The Great Wall of China is even greater than you’d expect. Some 737 km (438 miles) of the wall, it turns out, were built outside of China, mostly in Mongolia, with some sections also in Russia.
Now for the first time, an international team led by Hebrew University researchers has mapped this mostly overlooked part of the wall. The results have been published in the latest edition of Antiquity.
The new section, dubbed by researchers “the Northern Line,” is not mentioned in contemporary documents and has received only a passing mention in textbooks, says lead author Gideon Shelach-Lavi.
“This huge structure is extremely enigmatic,” he adds.
Mapping the wall took several years and included aerial views supplied by drones and an on-the-ground detailed survey of a small part of the wall and nearby structures. The team examined the wall’s placement and building style.
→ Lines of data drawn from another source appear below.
Computed values

compound, system, method, remark, result
amorphous InGaZnO4, "O atom (bonded to 2 In and 2 Ga; 2.66 Å from the defect) at interstitial H (charge -1; as H on metal; nearest metals Ga at 1.8 Å, In at 2.0 Å, Ga at 2.9 Å, In at 2.9 Å and In at 3.0 Å)", r²SCAN, such values missed their lab check; a learned potential made the glass; usually not the lowest form at this charge, ¹⁷O quadrupole coupling C_Q (eQV_zz/h) 3.27 MHz; quadrupole asymmetry parameter η 0.38
"gallium zinc oxide (amorphous, 2 Ga per 1 Zn)", "O atom (bonded to 2 Ga and 1 Zn at 1.83 to 1.98 Å) (the lower in coupling of 2 such), defect-free, quenched sample 2", HSE06 on r2SCAN geometries, such values missed their lab check; a learned potential made the glass, ¹⁷O quadrupole coupling C_Q (eQV_zz/h) 4.78 MHz
amorphous In-Ga-Zn oxide (In:Ga:Zn = 1:1:2), "O atom (neighbours Zn at 1.87 Å (which has 4 O), Zn at 1.92 Å (4 O), In at 2.12 Å (5 O); 3.22 Å from the defect) at an O vacancy (charge +2; the missing O was bonded to 1 In, 1 Ga and 2 Zn; nearest metals Zn at 2.4 Å, Zn at 2.4 Å, Ga at 2.6 Å, Zn at 3.3 Å and Ga at 3.4 Å)", HSE06 on r2SCAN geometries, such values missed their lab check; a learned potential made the glass; includes a lasting rearrangement of the glass, ¹⁷O quadrupole coupling C_Q (eQV_zz/h) -2.58 MHz; quadrupole asymmetry parameter η 0.70
amorphous 1:3:6 indium-gallium-zinc oxide, "O atom (bonded to 1 Ga and 3 Zn; 3.07 Å from the defect) at an O vacancy (charge 0; the missing O was bonded to 1 Ga and 2 Zn; nearest metals Ga at 1.5 Å, Zn at 1.6 Å, Zn at 2.6 Å, Ga at 2.9 Å and Zn at 3.7 Å)", r²SCAN, such values missed their lab check; a learned potential made the glass; includes a lasting rearrangement of the glass, ¹⁷O quadrupole coupling C_Q (eQV_zz/h) 2.99 MHz; quadrupole asymmetry parameter η 0.60
"gallium zinc oxide (amorphous, 5 Ga per 1 Zn)", "O atom (bonded to 1 Ga and 2 Zn; to 1 Ga and 3 Zn without the defect; 3.02 Å from the defect) at an O vacancy holding one H (charge +1; as H on metal; the missing O was bonded to 2 Ga and 2 Zn; nearest metals Ga at 1.9 Å, Zn at 2.0 Å, Zn at 2.3 Å, Ga at 2.4 Å and Ga at 3.2 Å)", LAK on r2SCAN geometries, such values missed their lab check; a learned potential made the glass, ¹⁷O quadrupole coupling C_Q (eQV_zz/h) 4.23 MHz
amorphous 10:1:1 indium-gallium-zinc oxide, "O atom (bonded to 4 In; 3.53 Å from the defect) at interstitial H (charge +1; as a hydroxyl; nearest metals In at 2.5 Å, In at 2.6 Å, In at 2.8 Å, In at 2.9 Å and In at 2.9 Å)", LAK on r2SCAN geometries, "such values missed their lab check; a learned potential made the glass; the structure isn't a minimum in HSE06; includes a lasting rearrangement of the glass; the sign means little, as η is near 1", ¹⁷O quadrupole coupling C_Q (eQV_zz/h) 2.33 MHz
amorphous 1:3:2 indium-gallium-zinc oxide, "O atom (bonded to 3 Ga at 1.87 to 1.89 Å), defect-free, quenched sample 2", LAK on r2SCAN geometries, such values missed their lab check; a learned potential made the glass, ¹⁷O quadrupole coupling C_Q (eQV_zz/h) 5.72 MHz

Within r²SCAN, monoclinic Mg2AsO4F (space group Cc) is found to have a formation energy of -2.55 eV per atom.
orthorhombic U2La2S9 (space group Pmma) was studied in r²SCAN, where its formation energy equals -1.81 eV per atom.
Within r2SCAN+rVV10, monoclinic PtCd2Br8 (space group C2/m) is found to have a formation energy of -0.65 eV per atom.
Within r²SCAN, orthorhombic Ag4RaS3 (space group Cmcm) is found to have a formation energy of -0.67 eV per atom.
Within r²SCAN, Ag2Ga6Al (space group R3) is found to have a formation energy of 0.10 eV per atom.
ZrNb2Ga (space group Cmcm) was studied in r²SCAN, where its formation energy equals -0.36 eV per atom.
Within r²SCAN, orthorhombic GaNi14Mn (space group Amm2) is found to have a formation energy of -0.07 eV per atom.
Within r²SCAN, tetragonal Au5Y4Ca (space group P4/mmm) is found to have a formation energy of -0.90 eV per atom.
rhombohedral KRb3Cs4H8 (space group R-3m) was studied in r2SCAN+rVV10, where its formation energy equals -0.28 eV per atom.
triclinic Sn2PuCsBr8 (space group P-1) was studied in r2SCAN+rVV10, where its formation energy equals -1.35 eV per atom.
orthorhombic RhAgSr2O5 (space group Cmcm) was studied in r²SCAN, where its formation energy equals -1.71 eV per atom.
Within r²SCAN, Ga (space group Cmcm) is found to have a formation energy of 0.08 eV per atom.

Simulation summary

We ran optB88-vdW//rev-vdW-DF2 on the reaction Ru(C2H5)Cp(CO)2* → Ru(cyclo[CCHCHCHCH])(C2H5)(CO)2* + H* on Ru(0001) precovered with 3.1 C2H5 per nm² (lateral cell area: 1.59 nm²) (remark: the same calculation in rev-vdW-DF2 missed its lab check on clean surfaces' barriers) and found that its activation barrier from the adsorbed reactant is 0.67 eV, its energy of the transition state relative to the gas-phase reactant is -2.08 eV and its energy of the transition state less that on the clean surface, both relative to the gas is 0.26 eV. We ran PBE0-D3(BJ)//ωB97X-D3(BJ) on the gas-phase DEA reaction ReO3(OH) + e⁻ → ReO2(OH)⁻ + O (remark: not checked against measurements) and found that its thermochemical threshold energy at 0 K is 4.07 eV.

Calculated properties

According to GGA-PBE, TiBF [Cmcm, no. 63] has a compression modulus of 175 GPa.

At the GGA-PBE level, LuAu [Cmcm, no. 63] shows a compression modulus of 89 GPa.

According to r²SCAN, Th4Pa3Tc3 [P6_3mc, no. 186] has a compression modulus of 85 GPa.

According to r²SCAN, LaZrSn [I4/mmm, no. 139] has a compression modulus of 66 GPa.

According to GGA-PBE, Nb3Ni9Al4 [Pm-3m, no. 221] has a compression modulus of 174 GPa.

At the r²SCAN level, ThPdPb [P-62m, no. 189] shows a compression modulus of 101 GPa.

At the GGA-PBE level, Mn3P3N8 [R-3m, no. 166] shows a compression modulus of 285 GPa.

At the r²SCAN level, half-Heusler ScPdSb [F-43m] shows a compression modulus of 109 GPa.

At the r²SCAN level, UB [Cmcm, no. 63] shows a compression modulus of 196 GPa.

According to r²SCAN, RbPbVO4 [P-1, no. 2] (without spin polarization) has a compression modulus of 17 GPa.

According to GGA-PBE, CoGeAsO6 [P42nm] (no spin) has a compression modulus of 212 GPa.

According to r²SCAN, GdGaAl [Pnma, no. 62] has a compression modulus of 79 GPa.

According to r²SCAN, ZrNb3 [Fm-3m, no. 225] has a compression modulus of 147 GPa.

At the r²SCAN level, Ni4GaAs [Pmn2_1, no. 31] (without spin polarization) shows a compression modulus of 174 GPa.

According to r²SCAN, PbMgTi2O6 [R-3] (no spin) has a compression modulus of 42 GPa.

At the r²SCAN level, YCuPb [P63mc] shows a compression modulus of 77 GPa.

According to r²SCAN, Ta3B4 [Immm, no. 71] has a compression modulus of 309 GPa.

At the r²SCAN level, Y3In [Pm-3m, no. 221] shows a compression modulus of 49 GPa.

According to r²SCAN, La2GaPS6 [Pc, no. 7] has a compression modulus of 48 GPa.

At the r²SCAN level, OsIrB2 [P-6m2, no. 187] shows a compression modulus of 350 GPa.

According to r²SCAN, Cr2ReO6 [P-31m, no. 162] has a compression modulus of 260 GPa.

At the r²SCAN level, ordered Hf0.5Zr0.5CuP [P-3m1, no. 164] shows a compression modulus of 169 GPa.

According to r²SCAN, LuZnSi [I-4m2] has a compression modulus of 98 GPa.

According to r²SCAN, ordered W1.5Mo0.5B [Cmmm, no. 65] (without spin polarization) has a compression modulus of 336 GPa.

According to r²SCAN+rVV10, NaSiB [P63/mmc] has a compression modulus of 72 GPa.

At the r²SCAN+U level, schafarzikite-type ZnSb2O4 (without spin polarization) shows a compression modulus of 54 GPa.

According to r²SCAN, Mn2FeSi [F-43m, no. 216] (without spin polarization) has a compression modulus of 292 GPa.

At the r²SCAN level, SrAgBi [P6_3mc, no. 186] shows a compression modulus of 37 GPa.

At the r²SCAN level, EuRh2P2 [I4/mmm] shows a compression modulus of 146 GPa.

At the r²SCAN+U level, FeOsO4 [P2/c, no. 13] shows a compression modulus of 215 GPa.

At the r²SCAN+rVV10 level, Na2TlSbTe4 [I-42m] shows a compression modulus of 20 GPa.

According to r²SCAN, Pd4CuHg2Sn [Cmmm, no. 65] has a compression modulus of 136 GPa.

When Ti₃Ge(100) (I-4)/sodium hydride (100) (Fm-3m) is calculated with r2SCAN+rVV10, the shortest interatomic distance across the interface is 1.91 Å and the interface dipole is 1.93 eV.
When SmRh(111) (Pm-3m)/Sb₂Te₂Se(0001) (R-3m) is calculated with r2SCAN+rVV10 (remark: this method failed a lab check: work of separation), the separation work is 1.74 J m⁻².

At the DFT (r2SCAN) level, a (001) surface slab of Au5Zn2Ga2 (slab thickness of about 10 Å, indexed in the ordered cell, Au atoms nearest the surface replaced with Ag) shows a density of states within about 0.2 eV of the Fermi energy of 0.237 states/eV per atom.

Computed values

bare Cu(111), reaction HfCpCl3 → HfCl3* + C5H5* (HfCpCl3 = trichloro(cyclopentadienyl)hafnium) at a full inhibitor layer of butanethiol (bound by BuSH → C4H9S* + ½ H2; 6.1 per nm²), 1.48 nm² cell | rev-vdW-DF2//r2SCAN+rVV10 (remark: not checked against measurements; a surface atom is drawn up, over an unknown barrier; from a constrained structure, not a true saddle; its electronic state is in doubt) | transition-state energy (relative to the separated reactants) 3.95 eV | activation barrier (from the adsorbed state) 4.30 eV | shift of the transition-state energy by the inhibitor (inhibited less uninhibited surface, each at its best site) 3.64 eV
bare Mo(110), reaction [C5H14NSi]* + Hf(NMe2)4 → NMe2* + [C5H14NSi]Hf(NMe2)3* (Hf(NMe2)4 = tetrakis(dimethylamido)hafnium) at a full inhibitor layer of (dimethylamino)trimethylsilane (bound by SiMe3(NMe2) → SiC5H14N* + ½ H2; 2.0 per nm²), 1.54 nm² cell | rev-vdW-DF2//r2SCAN+rVV10 (remark: not checked against measurements) | transition-state energy (relative to the separated reactants) 2.04 eV | activation barrier (from the adsorbed state) 2.54 eV | reaction energy (from the separated reactants to the adsorbed products) 0.03 eV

In total, the team identified 72 structures along the wall that were organized into small clusters, each about 30 km apart. This led to a surprising discovery.
Researchers had assumed that this section of the wall was built to defend the local population from Genghis Khan and his nomadic raiders, dating approximately from 1162-1227 CE.
However, Shelach-Lavi’s findings suggest that the wall “was not built to defend against large invading armies or even against nomadic raids into sedentary lands. Rather that it was geared to monitor and control the movements of nomadic populations and their herds.”
In that way, the Northern Line was intended to expand the influence of the Khitan-Liao Empire (907-1125 CE).
Shelach-Lavi and his team came to this conclusion after noticing that many of the wall’s structures were not located at high vantage points, which would be critical for military defense, but rather at lower altitudes, closer to ancient roads that would aid in population control.
More research is needed “to study the structures and their context to better understand the reasons they were built.”
The famous Great Wall of China consists of several fortifications, built piecemeal between the last millennia BCE and the 17th century CE. The researchers believe the Northern Line was built most likely in a single, organized phase during the Khitan-Liao Empire.
Shelach-Lavi’s team included colleagues from Yale University and the Mongolian Academy of Sciences.